[Update: I added some further comments on this here.]
Use it up, wear it out...
There's some debate there about what "wear it out" means. Does wearing something out mean to keep fixing something until there's no place left to patch? Or wear it out as-is, like driving a car full of rust holes and belching smoke out the end? How far do you take this before you give in and replace something that's unsafe, inefficient or just ugly?
I don't think there's one right answer. I do think that "wear it out" includes refinishing, repainting, patching, darning, and replacing parts if you can; it can also just mean squeezing the last out of something. But there's a difference between wearing a sock with a hole in the toe and re-using a worn out baby car seat or a lamp that short-circuits.

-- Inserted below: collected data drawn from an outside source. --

## YAl2O5 (Fddd)
ML-DFT-r2SCAN results
bulk modulus K: 165 GPa

## single-layer TiS3 supported on NbC(100)
ML-r2SCAN+rVV10 results
unrelaxed interfacial cleavage energy: 0.84 J m⁻²

## hexagonal iridium (P63/mmc), dilute solid solution of zirconium
ML-DFT-r2SCAN results
enthalpy of dissolution of the solute from its elemental form: -2.34 eV

## amorphous As54La46 oxynitride with 39% N
ML-DFT-r2SCAN results
remark: a learned potential made the glass
estimated band gap including tail states: 2.67 eV

## Ta3IrSe8 bilayer
ML-r2SCAN+rVV10 results
remark: this method failed a lab check
work of adhesion: 0.342 J m⁻²

## monoclinic K1 Nb1 S6 (Cc)
ML-DFT-HSE06 results
estimated VBM–CBM gap: 2.58 eV

## triclinic Cd2 Rb3 S3 Se1 Te2 Zn1 (P-1)
ML-r2SCAN+rVV10 results
elastic shear modulus: 9.3 GPa

## orthorhombic In10 Ir1 S10 (Pbam)
ML-r2SCAN+rVV10 results
estimated VBM–CBM gap: 0.00 eV

## GeSn (Sn fraction 0.0625)–SiGe (Ge fraction 0.125) heterointerface grown on GaAs(110)
ML-HSE06 with spin–orbit coupling results
remark: this method failed a lab check
conduction band offset of Si0.875Ge0.125 with respect to Ge0.9375Sn0.0625: -0.29 eV

## P6/mmm YB2(10-10) on Pmc21 AlInN2(010) [wurtzite (10-10)]
ML-r2SCAN+rVV10 results
remark: this method failed a lab check
interfacial work of separation: 3.31 J m⁻²

## V(110) on top of LiF(001)
ML-r2SCAN+rVV10 with HSE06 band edges results
n-type SBH: 5.02 eV

## film of HfRh on AlGaAs2(001)
ML-r2SCAN with HSE06 band edges results
remark: this method failed a lab check
n-type SBH: 0.80 eV

## tetragonal La2 P4 Zn1 (P-4m2), (001) face
ML-DFT-r2SCAN results
WF: 4.81 eV

## Ca3Ge2 (C2/m), (131) surface
ML-DFT-r2SCAN results
WF: 3.13 eV

## monoclinic Co3 F4 O2 (P21)
ML-r2SCAN+U results
effective mass of holes: 16.4 m0

## Pmc21 AlInN2(100) [wurtzite (11-20)] on I4/mcm CsN3(112)
ML-r2SCAN+rVV10 results
remark: this method failed a lab check
interfacial work of separation: 0.78 J m⁻²

## cubic TiC(100) contact on tetragonal AgLaOS(001)
ML-r2SCAN+rVV10 with HSE06 band edges results
remark: this method failed a lab check
n-type SBH: 1.92 eV

## orthorhombic Br1 Ce1 O2 Sr1 (Cmc21)
ML-r2SCAN+U results
elastic shear modulus: 21.3 GPa

## orthorhombic silicon phosphide (Cmc21), substitutional S on the P site
ML-DFT-HSE06 results
remark: further charges may be stable
charge-state transition level (0/-) referenced to the VBM: 1.59 eV

## Ge0.68Ga0.21Ti0.11Ox glass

Which brings us back to one of Mama Squirrel's favourite rants: how come socks don't last as long as they used to? How come the stroller we bought for Crayons was toast after just one kid (even though it was treated nicely and not dragged through the snow the way The Apprentice's old beast was)? How come the Barbie heads crack off and the new sheets shrink beyond recognition? How come more things aren't user-repairable?
Of course I know why. They're mostly made overseas, as cheaply as possible. The plastic parts snap off at a touch. We're supposed to buy new things, not fix the old ones. Besides, most of us can't be trusted to know how to open the back of something. Or someone thinks we just can't be bothered.
You could say that the joke of "wearing it out" is that most things these days "wear out" without any help, one week past the warranty period. Our stove is on its fourth oven element, and that's not a tribute to our resourcefulness, it's a rant against poor workmanship. (The first time one of the elements broke, it shot sparks out the oven door, made a hole like a cigarette burn in the kitchen floor, and scared me half to death. Since then I keep an eye on the element, and if I ever see any funny red bulges while it's heating up, I know it's time to replace it.)
The challenge now of hanging onto something long enough to wear it out is finding something that's worth wearing out in the first place.